The B61-12 nuclear gravity bomb has the oldest warhead design in the U.S. nuclear stockpile, Creedon said, noting that some of the warhead’s components date back to the 1960s.
“Only through extraordinary measures has this aging family of weapons remained safe, secure and effective far beyond its originally planned operational life,” Kehler told the House panel. No full-scope nuclear modernization programs have taken place since production of new warheads was suspended in the 1990s, Creedon added.
The B61-12 modernization program is intended to address several components that are affected by age-related issues, Creedon said, and will give the B61-12 an extended lifespan while making sustainment more cost-effective.
The nation’s nuclear forces perform three key functions, Kehler told the subcommittee. They deter potential adversaries, assure allies and partners of the United States’ extended deterrence commitments to them, and “in the unlikely event deterrence fails, [they employ] nuclear weapons when directed by the president to achieve U.S. and allied objectives,” he said.

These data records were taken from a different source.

Simulation summary

LDA predicts that cubic cadmium telluride (+1% uniaxial strain along [001]) has a lowest optical phonon at the zone centre (negative if imaginary) of 152.7 cm⁻¹.
MACE-MPA-0 (machine-learned potential) predicts that NiSi [Pm-3m] (on the lattice of NiGa) has an elastic constant C11 of 98.95 GPa, an elastic constant C12 of 85.66 GPa and an elastic constant C44 of -3.26 GPa.
PBE+D3(BJ) gives W3MoS2Se6 [Pm] (+3% uniaxial strain along [010]) a volume of 19.6 Å³/atom.
MACE-MPA-0 (machine-learned potential) gives Mg7Zr [Fm-3m] a formation energy of 0.04 eV/atom.
PBEsol predicts that LaNaOS [P4/nmm] has a density of 4.502 g/cm³, a mean distance to the nearest neighbour of 2.545 Å, a lattice constant a of 4.073 Å, a lattice constant c of 9.336 Å and a mean distance from the Na site to its 8 nearest neighbours of 2.804 Å.
LDA predicts that GaAl3As4 [P-3m1] (-2.4% biaxial strain in the (11-20) plane) has a density of states within about 0.2 eV of the Fermi level of 0.284 states/eV per atom.
PBEsol+SOC predicts that thorium monophosphide (ThP) [Pm-3m] has a formation energy of -1.24 eV/atom. In experiments on ThP (Fm-3m), the formation enthalpy is -83.2 kcal/mol (single crystal, 298 K).
PBEsol predicts that HfWO5 [Pmc21] (remark: doubtful) has an electron effective mass of 0.96 m_e.
PBEsol predicts that GeSiN2O [P21] (+1% uniaxial strain along [010]) (remark: doubtful) has a longest distance from O to its first shell of neighbours of 1.779 Å.
PBEsol gives Hf5Al2C3 [R-3m] a volume of 15.5 Å³/atom.
PBEsol gives KLiMn3O6 [C2] (at 4 GPa) a largest spin moment on one atom of 3.404 μB.
PBEsol gives a sheet of Nb4Te3SSe4 (+3.2% uniaxial strain along a shortest lattice vector, other dimensions held) (remark: doubtful) a work function of 4.93 eV.
PBE gives theta-tantalum nitride (+3.6% uniaxial strain along [0001]) a mean transverse strain of -0.558 %.
r2SCAN gives κ-gallium oxide a density of 6.132 g/cm³, a mean distance to the nearest neighbour of 1.872 Å, a lattice constant a of 5.043 Å, a lattice constant b of 8.673 Å, a lattice constant c of 9.285 Å and a mean distance from the Ga site to its first shell of neighbours of 1.982 Å. When it is measured, a = 5.046, b = 8.702 Å (on the paper's own axes). When Ga2O3 (hexagonal) is measured, the density is 6440 kg/m³.
PET-OMat-S (machine-learned potential) predicts that HgIn2Te4 [Fmm2] has a volume of 37.1 Å³/atom. Experimentally, HgIn2Te4 (I-4) has a volume of 33.81 Å³/atom (diffraction).
PBEsol gives InSi2VO8 [I-4m2] a hole mass (harmonic mean over directions) of 2.125 m_e.
r2SCAN gives Sr4AlNbO8 [C2/m] a volume of 13.7 Å³/atom.
PBE predicts that LaSi2NbO8 [I-4m2] (+2.25% biaxial strain in the (001) plane, other dimensions held) has a calculated band gap of 2.11 eV.
MACE-MPA-0 (machine-learned potential) gives SnSi [Pmma] (-3% biaxial strain in the (010) plane) a volume of 26.4 Å³/atom.
PET-MAD-S 1.6 (machine-learned potential) predicts that Mg2Hg4S3Te3 [P3m1] has a shear modulus (Hill average) of 13.97 GPa, a Young's modulus (Hill average) of 38.06 GPa, an elastic constant C11 of 67.65 GPa, an elastic constant C12 of 33.83 GPa, an elastic constant C13 of 32.64 GPa and an elastic constant C33 of 81.40 GPa.
EAM (force field) gives NiCu2 [Fm-3m] an elastic constant C11 of 76.99 GPa, an elastic constant C12 of 116.0 GPa and an elastic constant C44 of -46.70 GPa.
r2SCAN gives Zn4Se3S [P-43m] a density of 5.030 g/cm³, a mean distance to the nearest neighbour of 2.392 Å, a lattice constant a of 5.595 Å and a mean distance from the Zn site to its 4 nearest neighbours of 2.423 Å.
HSE06@PBE gives tin dioxide (SnO2) [C2/c] a calculated band gap of 2.47 eV. In the lab, SnO2 (P42/mnm) shows a band gap of 3.6 eV (n-type).
r2SCAN+rVV10 predicts that Sc5InN6 [C2/m] (remark: doubtful: it includes the strain energy of another functional's geometry) has a formation energy of -1.90 eV/atom.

Effectively performing those missions, the general said, requires modernized nuclear delivery systems and programs that can repair and replace aging components.
A multi-decade effort to revitalize the nuclear deterrent force and its supporting infrastructure is just beginning, Kehler told the panel. The B61-12 life extension program is just one aspect of that effort, he said, which includes upgrades to the land-based ballistic missile capability, replacement of Ohio-class submarines, development of a new long-range penetrating bomber and upgrades to the existing B-52H Stratofortress and B-2A Spirit bomber force.
In addition, the nuclear enterprise’s baseline modernization program, called the “3-plus-2 strategy,” will consolidate 12 unique warhead types into three interoperable variants deliverable from land-based platforms and submarines, with two additional variants for aerial platforms, Creedon said. This would set the stage for a reduction in the total number of stockpiled nuclear weapons, she noted.
A key component of the life extension program is the replacement of an expensive parachute system with a newly designed tail assembly, which Creedon noted will increase the B61-12’s accuracy. And with increased accuracy comes the ability to decrease the weapon’s yield without reducing its capabilities, the assistant secretary added.
The new tail kit plays a critical role in integrating the B61-12 with the F-35 Lightning II joint strike fighter, Creedon said. Without it, the F-35 will not be able to use the weapon, she explained, preventing the aircraft from fulfilling its intended role as the only dual-capable fighter in the U.S. inventory.
The life extension program is estimated to cost about $8.1 billion through 2024, Creedon said, and the Defense Department continues to examine the program for potential savings. Despite these efforts, she said, the program remains threatened by sequestration.
Cuts to other programs have stressed the baseline modernization program, the assistant secretary said, and are contributing to unplanned cost increases in the B61-12 life extension program by lengthening development and production periods.
“The commitment we make to refurbish this nuclear weapon system will serve as a concrete signal to the world of our commitment to the nation’s security and our position as a guarantor of nuclear deterrence and assurance to our allies and partners,” Creedon told the House panel.
The B61-12 is an important component of this commitment, she added, and to the department’s commitment to the revitalization of the nation’s nuclear deterrent.